8. Scientific ethics and ethical science
9. The physics of impetus and the impetus of Koran
10. The last century of science: Progress, problems, and prospects
11. Science and censorship: Hélène Duhem and the publication of the Système du monde
12. Monkeys and machine guns: Evolution, Darwinism, and Christianity
13. The demythologization of science
14. Science and hope
I consider chapters 1, 3, 5, 9, 11 and 13 to be among the best in the book, and not simply for their own merits but also because they capture some important insights of Fr. Jaki's works perhaps easily missed in his larger books (or, indeed, hard to find simply because the books themselves are rare!).
If you're interested in cognitive science issues, and want a thorough Jakian take on it, for diachronic consistency you should first read «The Relevance of Physics», then the first four chapters of the 1989 edition of Jaki's «Brain, Mind, and Computers» (BMC), then chapter 5 of ABR, and then the last (fifth) chapter and the epilogue of (BMC).
ABR's chapter 9 is particularly intriguing not only, again, for its contents, but also because when Fr. Jaki read it at a Middle Eastern university, he was shouted at on stage and threatened by audience members (faithful adherents, all, of the religion of peace, mind you).
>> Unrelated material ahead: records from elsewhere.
Simulation summary

Calculations on Zr4AgCu (P4/mmm) with EAM (force field) (remark: doubtful: it relaxed to a cell whose proportions differ from the given one's by over 8%) yield a VRH shear modulus G of 32.97 GPa, an isotropic Young's modulus in the Voigt–Reuss–Hill (VRH) scheme of 89.76 GPa, an elastic stiffness coefficient c11 of 124.4 GPa, an elastic stiffness coefficient c12 of 90.43 GPa, an elastic stiffness coefficient c13 of 104.5 GPa and an elastic stiffness coefficient c33 of 131.4 GPa.

Calculations on YSi2 (P6/mmm) (+3.6% shear strain between [0001] and [1-100]) with TPSS yield an electronic DOS in a window of about ±0.2 eV centered on the Fermi energy of 0.568 states/eV per atom and a ⟨vF⟩ of 7.166 10⁵ m/s.

With TPSS, we obtain for tetragonal Hf2WSb (P4/mmm) an electronic DOS in a window of about ±0.2 eV centered on the Fermi energy of 0.714 states/eV per atom and a ⟨vF⟩ of 4.191 10⁵ m/s.

Calculations on Al3As2Sb (Pmn21) with HSE06 yield a me* of 0.32 m_0.

Calculations on Na2HOBr (P21/m) with r²SCAN+D3(BJ) yield a formation energy per atom of -1.68 eV/atom.

Calculations on hexagonal BaMgAs2 (P-6m2) with GGA-PBEsol (remark: without LO-TO splitting) yield a highest optical phonon frequency at Γ of 239 1/cm.

With LDA, we obtain for NiAs-type MgO (P63/mmc) a theoretical min. direct gap of 4.658 eV. In the lab, MgO (Fm-3m) shows a band gap of 7.7 eV (direct, optical).

With Hartree-Fock, we obtain for cubic Cs2MgCdBr6 (Fm-3m) a theoretical Eg of 9.80 eV.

{"compound": "Ti₂SnS₆", "space_group": "P3̄m1", "method": "r2SCAN+rVV10", "average electron effective mass [m0]": 0.77}
{"compound": "NaLaTl2I6", "space_group": "R3", "method": "LDA+U", "remark": "doubtful", "average electron effective mass [m0]": 8.58}
{"compound": "ScHfNO₂", "space_group": "I2₁2₁2₁", "system": "(001) plane strained biaxially by +2%, remaining dimensions unchanged", "method": "HSE", "average electron effective mass [m0]": 0.63}
{"compound": "Li₃Ba₂SrAsSb₂", "space_group": "Amm2", "method": "DFT-LDA", "average electron effective mass [m0]": 0.30}
{"compound": "InAl3P2SbAs", "space_group": "Cm", "system": "+2% biaxial strain in the (100) plane, other dimensions held", "method": "HSE", "average electron effective mass [m0]": 0.15}
{"compound": "Ag6AsPO8", "space_group": "R3", "system": "-1.5% biaxial strain in the (10-10) plane", "method": "GGA-PBEsol", "average electron effective mass [m0]": 0.77}
{"compound": "NaBaAgGeS₄", "space_group": "I4̄", "system": "using the NaBaAgSnS₄ cell parameters", "method": "GGA-PBEsol", "average electron effective mass [m0]": 0.27}
{"compound": "Ag₄SeF₂", "space_group": "I4/mmm", "method": "HLE17", "average electron effective mass [m0]": 0.41}
{"compound": "Ge₂SnSiO₈", "space_group": "Imm2", "method": "GGA-PBEsol", "average electron effective mass [m0]": 0.25}
{"compound": "silver tetracyanoborate", "space_group": "P4̄3m", "system": "under an applied pressure of 1.5 GPa", "method": "GLLB-SC", "remark": "doubtful: the differences between the cells may be largely numerical noise or rounding", "average electron effective mass [m0]": 3.08}
{"compound": "K₃BAs₂", "space_group": "C2/c", "method": "rSCAN", "average electron effective mass [m0]": 0.58}
{"compound": "Sc2SnTeSe4", "space_group": "P1", "method": "r²SCAN", "remark": "doubtful", "average electron effective mass [m0]": 0.77}
{"compound": "Zr₃PtS₆Se₂", "space_group": "P3m1", "method": "rev-vdW-DF2", "remark": "doubtful: the gap is so narrow that the bands may be inverted", "average electron effective mass [m0]": 0.55}
{"compound": "Sc₃GaAl₃N₇", "space_group": "R3m", "system": "+2% uniaxial strain parallel to [11̄00]", "method": "r²SCAN", "remark": "doubtful", "average electron effective mass [m0]": 0.47}
{"compound": "NaAg₃HfTe₄", "space_group": "P4̄3m", "system": "+0.8% uniaxial strain parallel to [001]", "method": "r²SCAN", "average electron effective mass [m0]": 1.94}
{"compound": "trigonal elemental selenium", "space_group": "P3₁21", "system": "[112̄0], [0001] shear strain component = +3%", "method": "mBJ", "average electron effective mass [m0]": 0.43}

formula; symmetry; case; theory; remark; result
monoclinic HfO2; #14; Lu_Hf defect, N↑ − N↓ equivalent to 2 μB at q = +1 and 1 μB at q = 0; HSE06 + one-dimensional multiphonon theory; "the same atoms are lower as another defect; the host also self-traps holes; from an extrapolated curve; near or past the s-wave limit, so it only shows fast capture; such values missed their lab check badly, and real capture can be far faster"; "hole-capture cross section of the 0 charge state at 300 K, direct multiphonon process 2.2e-16 cm²; hole-capture cross section of the 0 charge state at 150 K, direct multiphonon process 3.8e-17 cm²; hole-capture cross section of the 0 charge state at 450 K, direct multiphonon process 5.2e-16 cm²; nonradiative hole capture coefficient at 300 K, direct multiphonon emission, for a centre initially in charge state 0 1.5e-09 cm³/s; thermal activation energy of σp near 300 K, hole capture by the defect in charge state 0 0.06 eV"
a shorted capacitor of tetragonal (P4mm) KNbO3 (001) between VN(001) electrodes; -; 17 cation planes thick, ending in KO, rock-salt VN strained to fit the film, abrupt single-domain model, polarity named as it started, at the interface that the polarization points away from; r2SCAN+rVV10; "not checked against measurements; the film lost most of its polarization as it relaxed"; "N_contacts/A for O(film)–V(electrode) 6.3 per nm²; minimum distance between O in the film and V in the electrode 1.69 angstrom; average contact length d_avg from oxygen in the film to vanadium in the electrode 1.69 angstrom; N_contacts/A for K(film)–V(electrode) 31.7 per nm²; minimum distance between K in the film and V in the electrode 2.99 angstrom; average contact length d_avg from potassium in the film to vanadium in the electrode 3.45 angstrom"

| Compound | Space group | System | Functional | Remark | Result |
|---|---|---|---|---|---|
| LiNi8 | I4/mmm, No. 139 | - | HISS | - | computed energy band gap 0.00 eV |
| NiSnSe3 | C2/m | - | r2SCAN+rVV10 | - | D_calc 5.469 g/cm³; mean nearest-neighbor separation 2.414 angstrom; length of lattice vector a 15.40 angstrom; b 3.617 angstrom; c 9.401 angstrom; cell angle beta (conventional cell) 106.1 ° |
| MoMgBa2O6 | P4/mmm, No. 123 | P4/mmm order with 67% unlike pairs | r2SCAN | - | E − E(Fm-3m ordering) 84.54 meV atom⁻¹ |
| hexagonal lithium peroxide | P63/mmc, No. 194 | -1.5% biaxial strain in the (10-10) plane | r2SCAN | doubtful | hole effective mass mh* harmonically averaged over directions 2.293 m_e |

{"formula": "glassy (In0.59Ga0.22Al0.19)2O3", "xc": "r2SCAN+rVV10", "remark": "a learned potential made the glass", "density [g/cm³]": 5.88}
{"formula": "glassy Hf-La-Al-O (cation ratio Hf:La:Al = 59:24:17)", "xc": "r2SCAN meta-GGA", "remark": "a learned potential made the glass", "static dielectric constant": 19.200}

First-principles data

crystal & symmetry & system & theory & remark & result \\
\hline
ScInN2 & Pmm2 & +1.5% biaxial strain in the (001) plane, other dimensions held & GGA-PBEsol & doubtful & harmonic mean of the directional hole effective masses 0.485 m_0; strain energy per atom 7.289 meV/atom \\
BVO$_{4}$ & I$\bar{4}$, no. 82 & - & vdW-DF & doubtful & harmonic mean of the directional hole effective masses 2.788 m_0 \\
GaInO$_{3}$ & R32, no. 155 & - & GGA-PBE & doubtful & harmonic mean of the directional hole effective masses 2.168 m_0 \\
monoclinic tungstic oxide & P2$_{1}$/c, no. 14 & - & GGA-PBE & doubtful & harmonic mean of the directional hole effective masses 1.633 m_0 \\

Chapter 10 in ABR throws light on an obscure and curiously neglected matter in the history of science, namely, the efforts of Hélène Duhem to get published her late father's magnum opus, the ten-volume «Système du monde». (The chapter title is a slight play on another of Fr. Jaki's books, «Uneasy Genius», about the life and work of Msgr. Duhem himself.) This episode is important not only because it deals with the scandalous neglect of one of the most important contributions to the history of science, ever (viz., Duhem's «Système»), but also because it gives lots of potential fodder, in our increasingly feminized age, for a heroically feminist historiography of science.
Be advised that my paperback copy of ABR has a grave printing error, to wit, every two pages of the last chapter are blank. I don't know if this is the case for (m)any other paperback copies or for hardback copies, but the cost of a hardback copy is, right now (19 Sept 07), prohibitively expensive, so if you have a problem, just do as I did: photocopy the missing pages, cut them to size, and glue them in the book.